Jingfan Yang
2026
SCOPE: Preserving Modality-Specific Cues to Mitigate Modality Laziness in Multimodal Learning
Jingfan Yang | Rui Zhang | Liang Hong | Ke Yuan
Findings of the Association for Computational Linguistics: ACL 2026
Jingfan Yang | Rui Zhang | Liang Hong | Ke Yuan
Findings of the Association for Computational Linguistics: ACL 2026
Multimodal learning aims to learn unified multimodal representations from heterogeneous modalities and supports many natural language processing tasks. However, multimodal models often exhibit modality laziness: over-relying on a dominant modality and under-exploiting complementary signals. Existing approaches typically strengthen unimodal training or rebalance modality contributions, but they may still emphasize shared semantics and overlook modality-specific cues. To address this, we propose SCOPE, a unified framework for learning complete multimodal representations, achieving Shared-and-COmplementary cue PrEservation.
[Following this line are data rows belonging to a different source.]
DFT results

When the (001) monoclinic NbPO$_{5}$ surface in C2 is calculated with r2SCAN (remark: may be polar), the surface energy is 0.38 J/m2.
We ran r2SCAN on the (110) surface of ZrTc in Pm-3m and found that its surface energy is 2.35 J/m2.
We ran r2SCAN on the (120) surface plane of orthorhombic V$_{2}$P (vanadium phosphide) in Pnnm and found that its surface energy is 2.38 J/m2.
We ran PBEsol on the (100) surface of ScMoFeRu3Ga2 in Cmme and found that its surface energy is 2.28 J/m2.
We ran r2SCAN on the (101) surface plane of monoclinic TaVS$_{6}$ (tantalum vanadium sulfide) in Pm and found that its surface energy is 0.06 J/m2.
When the (110) surface plane of monoclinic NiFe$_{2}$O$_{4}$ (nickel iron oxide) in C2/m is calculated with r2SCAN+U, the surface energy is 1.56 J/m2.
We ran r2SCAN on the (11-20) surface of PaOs3B in P-6m2 and found that its surface energy is 1.94 J/m2.
When the (11-21) surface plane of hexagonal SnS$_{2}$ (tin sulfide) in P6$_{3}$/mmc is calculated with r2SCAN+rVV10 (remark: perhaps lowered by a distortion), the surface energy is 0.32 J/m2.
We ran r2SCAN+rVV10 on the (20-1) surface plane of monoclinic Zn$_{2}$BeIn$_{4}$Te$_{9}$ (zinc beryllium indium telluride) in C2 and found that its surface energy is 0.46 J/m2.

Firstly, SCOPE uses a mutual information-guided disentanglement module to separate shared semantics from modality-specific cues and mitigate representation collapse. Secondly, SCOPE aligns modalities by enforcing structural consistency between modality-wise semantic graphs, avoiding brittle point-wise matching. Finally, SCOPE performs balanced fusion via structure-aware diffusion attention to integrate shared and complementary cues without feature homogenization. Experiments on four benchmark datasets show that SCOPE consistently outperforms SOTA baselines, achieving up to 27.10% accuracy improvement.